"He Asked Her To Dance" Post # 2: Beginnings
- Admin
- Jun 5, 2018
- 2 min read
Original post: February 6, 2014

Five years ago I was challenged to write about what happened during the time my mother was pregnant with me. That simple exercise is really where it began.
In my writing group,we use an exercise called fastwrite. Here's how it goes: a prompt is given, a timer is set, pen goes to page, and ten minutes later words populate paper. The goal is to keep the flow of words streaming until time is up. The writer is encouraged to write whatever comes to mind. The exercise provokes stream-of-consciousness thoughts without editing.
My fastwrite began with worldly concerns, but as I wrote, needing to use up time and paper, I journeyed into more and more detail.
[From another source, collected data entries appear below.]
[DFT-r2SCAN] CaPtGe (001) (space group P2_1/c), 10.5 Å film: WF = 3.76 eV
[DFT-r2SCAN] WSi2C3 (space group P3m1), B substituting for C (next to 4 Si), 1 in 12: length of lattice vector a = 3.129 Å, c-axis length = 8.081 Å, mean dopant–neighbour distance over the 4 closest atoms = 1.926 Å, relative variation of the volume per atom = 1.921 %
[DFT-HSE06] Np2AsP (space group P4/mmm): theoretical band gap = 0.00 eV
[DFT-PBEsol] Ta7VC8 (space group P-1), Si substitutional on C (site 4 of 4), 1 in 16: electronic DOS in a window of about ±0.4 eV centered on the Fermi energy = 0.334 states/eV per atom
[DFT-r2SCAN] NiIn5 (space group I4/mcm): length of lattice vector a = 7.005 Å, c-axis length = 10.85 Å
[DFT-r2SCAN] Ti4AlSb (space group C2/m): enthalpy of formation = -0.39 eV/atom
[BLYP] LaAgZn2 (001) (space group Pnma), 15.3 Å film (remark: doubtful: it includes the strain energy of another functional's geometry): surface energy σ = 0.84 J m-2
[DFT-r2SCAN] TaMo2 (space group P4/mmm), neutral vacancy on the Mo sublattice (next to 8 Mo), 24-atom cell: mean radial displacement of the defect's first coordination shell (positive outward) = -0.018 Å, max. displacement of host atoms = 0.030 Å
[mTASK] Si2GeSn (010) (space group Fmm2), 14.5 Å film, hydrogen-capped: theoretical direct band gap = 1.309 eV
[DFT-r2SCAN] HfZr2Se2Te4 (space group Cm), sheet, 2 layers: electronic DOS in a window of about ±0.2 eV centered on the Fermi energy = 0.138 states/eV per atom
[HSE06+D3] BeZnI4 (space group I222): theoretical largest gap near EF = 4.354 eV, theoretical E_LUMO − E_HOMO = 4.354 eV
[PET-OMAD-S (machine-learned potential)] MgAlInTe4 (space group Ama2): transverse elastic wave velocity in the polycrystal = 1.666 km/s, Debye temperature ΘD from the average sound velocity = 172.9 K
[DFT-HSE06] Ti6MoCu (space group I4/mmm), (100) surface, 8.6 Å film: electronic DOS in a window of about ±0.2 eV centered on the Fermi energy = 0.449 states/eV per atom
[DFT-r2SCAN] Ga6Te5Se, Sn substituting for Ga (site 2 of 6) in a sheet, 1 in 18 (remark: doubtful): WF = 4.21 eV
[mTASK] Mg3HgZn2S6 (space group Cm), Au substitutional on Mg (site 2 of 3), 1 in 9: total magnetic moment per cell = 0.994 μ_B, maximum local spin moment = 0.319 μ_B
[DFT-r2SCAN] Ta4NbC5 (001) (space group I4/m), 6.7 Å film: electronic DOS in a window of about ±0.2 eV centered on the Fermi energy = 0.313 states/eV per atom
[DFT-HSE06] K4H3F (space group Pm-3m), O substitutional on F, 1 in 4: total magnetic moment per cell = 1 μ_B
[DFT-r2SCAN] Ti5Ta (10-10) (space group P-62m), 4.3 Å film: WF = 3.30 eV
[v2-sregTM] Nb3V2CN4 (space group P3m1), neutral vacancy on the Nb sublattice (site 3 of 3), 40-atom cell: electronic DOS in a window of about ±0.4 eV centered on the Fermi energy = 0.355 states/eV per atom
[DFT-HSE06] Ca8PN4 (001) (space group F-43m), 15.7 Å film: WF = 1.99 eV
[SOGGA] Zn2AlNO2 (space group Cmc2_1), Cu substitutional on Zn, 1 in 12 (remark: doubtful: it includes the strain energy of another functional's geometry): ΔE_sub = 2.42 eV
[PET-OMAD-S (machine-learned potential)] AgTaN2 (space group I-42d): Hill shear modulus = 24.38 GPa, Young's modulus (Voigt–Reuss–Hill average) = 69.00 GPa, elastic tensor component C11 = 163.6 GPa, elastic tensor component C12 = 117.8 GPa, elastic tensor component C13 = 120.8 GPa, elastic tensor component C33 = 176.0 GPa
[DFT-PBEsol] MgCd2STe2 (space group Cm), Sb substitutional on Cd (site 3 of 4), 1 in 12 (remark: doubtful: the moment doesn't fit the electron count, so bands are partly filled on this k-mesh): theoretical largest gap near EF = 0.595 eV, theoretical E_LUMO − E_HOMO = 0.000 eV
[DFT-HSE06] Sc4Pd2AuIn (space group R-3m), Co substitutional on Pd, 1 in 8 (remark: doubtful): total magnetic moment per cell = 1.439 μ_B
[DFT-PBEsol] Hf4NiSn (space group P4/mcc): electronic DOS in a window of about ±0.4 eV centered on the Fermi energy = 1.049 states/eV per atom
[PET-OMat-S (machine-learned potential)] SnGe3SeSTe2 (space group Pm): enthalpy of formation = -0.20 eV/atom
[r2SCAN+rVV10] LiCoPO4 (lithium cobalt(II) phosphate) (space group C2/c), neutral P antisite on the Li site, 42-atom cell, from the pure elements: E_f = 7.02 eV
[DFT-PBEsol] Co3Cu3Te8 (space group R-3m), neutral Cu antisite on the Te site (next to 2 Co and 2 Cu), 28-atom cell, from the pure elements: E_f = 2.12 eV
[DFT (LDA)] AlB2N2P (100) (space group I-4m2), 8.9 Å film (remark: doubtful: it includes the strain energy of another functional's geometry): surface energy σ = 1.63 J m-2
[SOGGA] CoC4N2H8O4 (space group C2/m), sheet, 1 layer: WF = 4.23 eV
[HSE06+D3(BJ)] Sn3PtS6Se2 (space group P3m1), neutral Pt antisite on the S site (site 2 of 6), 36-atom cell: theoretical largest gap near EF = 1.448 eV, theoretical E_LUMO − E_HOMO = 1.448 eV
[DFT-PBEsol] Ta2GaC MAX phase, La substitutional on Ta, 1 in 16: ΔE_sub = 2.53 eV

I envisioned the tracing of my tiny fingers along the inside of my mother's belly. I imagined my eyes trying to focus. What did I touch? How did it feel? What muffled voices did I hear?
In the course of the exercise, my dad started to breathe onto the page. He suddenly had flesh, hair, clothing. He had fingers that traced my mother's skin. He became something more than an eviscerated (meaning void of vital force) memory of my mom's. He began to move in my head, instead of being a fixed image in a photograph. The most astounding part of this is that I discovered that he knew I existed. Perhaps he tried to connect with me. I don't know for sure, but I like to think that maybe he did. I've had three children and have some knowledge of what happens between a fetus and a father.
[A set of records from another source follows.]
Computed values

compound  system  method  remark  result
clean W(110) surface  reaction Mo(NtBu)2(NMe2)2 → Mo(NtBu)(NMe2)2* + NtBu* (Mo(NtBu)2(NMe2)2 = bis(tert-butylimido)bis(dimethylamido)molybdenum) at a full inhibitor layer of butanal (bound by butanal → C4H7O* + ½ H2; 4.0 per nm²), less one molecule per cell,, at a gas pressure of 10 Pa, in a 1.48 nm² simulation cell  transition-state theory on optB88-vdW//r2SCAN+rVV10  not checked against measurements; a product has no bond to the surface, and might desorb; an unconfirmed saddle; its electronic state is in doubt; the product can fall back, so it assumes a further step that takes 1 s; with estimated vibrations  log10(r_net / s⁻¹) per site at 150 °C, competing reactions neglected -20.4; log10(r_net / s⁻¹) per site at 250 °C, competing reactions neglected -19.4; log10(r_net / s⁻¹) per site at 350 °C, competing reactions neglected -19.4
amorphous SiO2 surface of 4.1 OH/nm² carrying the O-MoCl4* product of the MoCl5 step O-H* + MoCl5 → O-MoCl4* + HCl  reaction MoCl4* + H2 → MoHCl3* + HCl, at a gas pressure of 10 Pa, in a 1.45 nm² simulation cell  transition-state theory on HSE06-D3(BJ)//r2SCAN+rVV10  not checked against measurements; from a constrained structure, not a true saddle; one patch of a glass that a learned potential made; the precursor's own reaction is doubtful; the slab has a lower form; with estimated vibrations  log10(r_net / s⁻¹) per site at 150 °C, competing reactions neglected -4.7; log10(r_net / s⁻¹) per site at 250 °C, competing reactions neglected -3.1; log10(r_net / s⁻¹) per site at 350 °C, competing reactions neglected -1.9; log10(r_net / s⁻¹) per site at 450 °C, competing reactions neglected -1.1
amorphous Al2O3 film surface with an areal OH density of 7.2/nm²  reaction Ru(tmm)(CO)3 → Ru(tmm)(CO)2* + CO (Ru(tmm)(CO)3 = tricarbonyl(trimethylenemethane)ruthenium) at a full inhibitor layer of bis(dimethylamino)dimethylsilane (bound by SiMe2(NMe2)2 + H* → SiC4H12N* + C2H7N; 1.8 per nm²), at a gas pressure of 10 Pa, in a 1.11 nm² simulation cell  transition-state theory on rev-vdW-DF2//r2SCAN+rVV10  not checked against measurements; from a constrained structure, not a true saddle; one patch of a glass that a learned potential made; the slab has a lower form; with estimated vibrations  log10(r_net / s⁻¹) per site at 150 °C, competing reactions neglected -26.1; log10(r_net / s⁻¹) per site at 250 °C, competing reactions neglected -21.2; log10(r_net / s⁻¹) per site at 350 °C, competing reactions neglected -17.8
bare Ru(0001)  reaction Ru(chd)(CO)3 → Ru(chd)(CO)3* (between the inhibitors; Ru(chd)(CO)3 = tricarbonyl(1,3-cyclohexadiene)ruthenium) at a full inhibitor layer of butanal (bound by butanal → C4H7O* + ½ H2; 3.8 per nm²), less one molecule per cell,, 1.57 nm² cell, gas at 10 Pa  transition-state theory on optB88-vdW//r2SCAN+rVV10  not checked against measurements; from a constrained structure, not a true saddle; the inhibitors move aside, over an unknown barrier; the top may be a constrained point on the way into the layer; with estimated vibrations  log10(r_net / s⁻¹) per site at 150 °C, competing reactions neglected -2.7; log10(r_net / s⁻¹) per site at 250 °C, competing reactions neglected -2.9; log10(r_net / s⁻¹) per site at 350 °C, competing reactions neglected -3.0
amorphous Si3N4 with 4.3 NH2 and 4.3 NH per 100 Å² of surface  reaction Mo(CO)6 → MoC6O6(NH2)* (in which the surface's Si-N bond parts, with what it took from the surface in brackets) at a full inhibitor layer of benzenethiol (bound by PhSH + NH2* → C6H5S* + NH3; 3.4 per nm²), less one molecule per cell,, at a gas pressure of 10 Pa, in a 1.16 nm² simulation cell  transition-state theory on rev-vdW-DF2//r2SCAN+rVV10  not checked against measurements; its edge-sharing tetrahedra may be unusually reactive; one patch of a glass that a learned potential made; the product can fall back, so it assumes a further step that takes 1 s; the slab has a lower form; with estimated vibrations  log10(r_net / s⁻¹) per site at 150 °C, competing reactions neglected -15.2; log10(r_net / s⁻¹) per site at 250 °C, competing reactions neglected -12.5; log10(r_net / s⁻¹) per site at 350 °C, competing reactions neglected -12.2
amorphous HfO2 film surface with an areal OH density of 6.7/nm²  reaction O-[C5H13O2Si]* + Hf(NEtMe)4 → O-Hf(NEtMe)3* + [C5H13O2Si]NEtMe* (Hf(NEtMe)4 = tetrakis(ethylmethylamido)hafnium) at a full inhibitor layer of trimethoxy(propyl)silane (bound by Si(nPr)(OMe)3 + H* → SiC5H13O2* + CH4O; 2.5 per nm²), less one molecule per cell,, at a gas pressure of 10 Pa, in a 1.19 nm² simulation cell  transition-state theory on ωB97M-V//r2SCAN+rVV10  not checked against measurements; a by-product's leaving isn't counted; an unconfirmed saddle; crowded by its periodic images; one patch of a glass that a learned potential made; other bonds change too; the product can fall back, so it assumes a further step that takes 1 s; with estimated vibrations  log10(r_net / s⁻¹) per site at 150 °C, competing reactions neglected -15.7; log10(r_net / s⁻¹) per site at 250 °C, competing reactions neglected -16.6; log10(r_net / s⁻¹) per site at 350 °C, competing reactions neglected -17.2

When I was growing up, my mother talked about my dad. Showed me things that belonged to him. Even assigned my looks and mannerisms to him. But, he remained nothing more than a two dimensional image. I touched his shirt, his ring, his hat, his gun; yet the concept of a human being had not registered.
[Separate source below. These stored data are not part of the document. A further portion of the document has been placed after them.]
r²SCAN gives B2CS in I-42d, #122 a directionally averaged hole effective mass (harmonic mean) of 0.326 m₀, a Voigt–Reuss–Hill shear modulus of 225.0 GPa, a Hill Young's modulus EH of 503.5 GPa, an elastic tensor component C11 of 475.0 GPa and an elastic tensor component C12 of 72.76 GPa.
LDA gives boron monophosphide (BP) in P4_2/mnm, #136 a volume per atom of 11.9 Å^3/atom. Measurements on BP (F-43m) find a volume of 11.68 Å³/atom (diffraction).
r²SCAN predicts that Y3InN in Pm-3m, #221 (+2.25% biaxial strain in the (001) plane) has a lowest optical-branch frequency at the BZ center (negative for an imaginary mode) of 103.6 cm^-1, a ρph(300 K) in the ab plane of 27.89 μΩ cm, a c-axis electron-phonon resistivity at 300 K of 29.18 μΩ cm, a λ of 0.226 and an electron MFP at 300 K of 8.774 nm.
PBEsol predicts that Ta2W2Cu in C2/m has a volume per atom of 15.8 Å^3/atom.
HSE06 predicts that PtNiGeSi in Pmm2, #25 has a transverse sound velocity vt of the polycrystalline aggregate of 2.480 km/s and a Debye temperature (elastic) of 345.6 K.
r²SCAN predicts that LaSrSb2As2 in Amm2 has a volume per atom of 28.6 Å^3/atom.
MS2 gives NbS in P-6m2 an E_form of -0.96 eV/atom.
r²SCAN predicts that Pb4CdS3Se2 in I4mm, #107 (+0.75% biaxial strain in the (110) plane) has a strain energy of 1.143 meV atom⁻¹ and an avg. in-plane stress (+ = tension) of 0.889 GPa.
HSE06 predicts that InAl3Sb2P2 in P3m1, #156 has a computed minimum direct energy gap of 0.822 eV.
LDA gives CaPdP2O6 in R3, #146 (remark: doubtful: it includes the strain energy of another functional's geometry) an E_form of -2.13 eV/atom.
LDA predicts that InSbO3 in R3m, #160 has an elastic tensor component C13 of 46.58 GPa, an elastic tensor component C33 of 103.0 GPa, an elastic tensor component C44 of 20.00 GPa, a Hill-averaged Poisson ratio of 0.357, a longitudinal sound velocity vl (polycrystalline) of 4.513 km/s and a transverse sound velocity vt of the polycrystalline aggregate of 2.131 km/s.
MACE-MPA-0 (machine-learned potential) gives LaMgZn2Al2 in P-3m1, #164 a lowest optical-branch frequency at the BZ center (negative for an imaginary mode) of 77.35 cm^-1.
WC gives yttrium orthoniobate (YNbO4) in Cmcm, #63 a computed minimum direct energy gap of 4.223 eV. As measured, YNbO4 (monoclinic fergusonite, C2/c) has a band gap of 4.56 eV (powder, 300 K, diffuse reflectance).
HISS+SOC gives Cu2CdGeS2Se2 in C2, #5 a computed minimum direct energy gap of 1.820 eV and a directionally averaged hole effective mass (harmonic mean) of 0.357 m₀.
LDA gives Hf2PbGeO8 in Cmmm (remark: doubtful: it includes the strain energy of another functional's geometry) an E_form of -2.67 eV/atom.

After the exercise had been completed I found that I could not stop writing about my dad. I began to learn about the components of a good story: scene, plot, character development, point of view. From that first writing to now, I've gathered my resources and written the story. Learning from such people as C. Michael Curtis, Lee Martin, Crystal Wilkinson, Hallie Ephron, Matthew Goodman, and many more talented authors and teachers, at writing workshops I've attended. Reading craft books and novels that reflect the type of story I want to use to shape my own story. It has all led to "He Asked Her to Dance."
All these years later, I have developed a story based on truth, but fictionalized. After years of oral history told to me and by me, I realize that my parents' story is as unique as I was; growing up in a family of toe-heads, without a dad, and being a brown-haired, brown-eyed child who felt very different from those around me.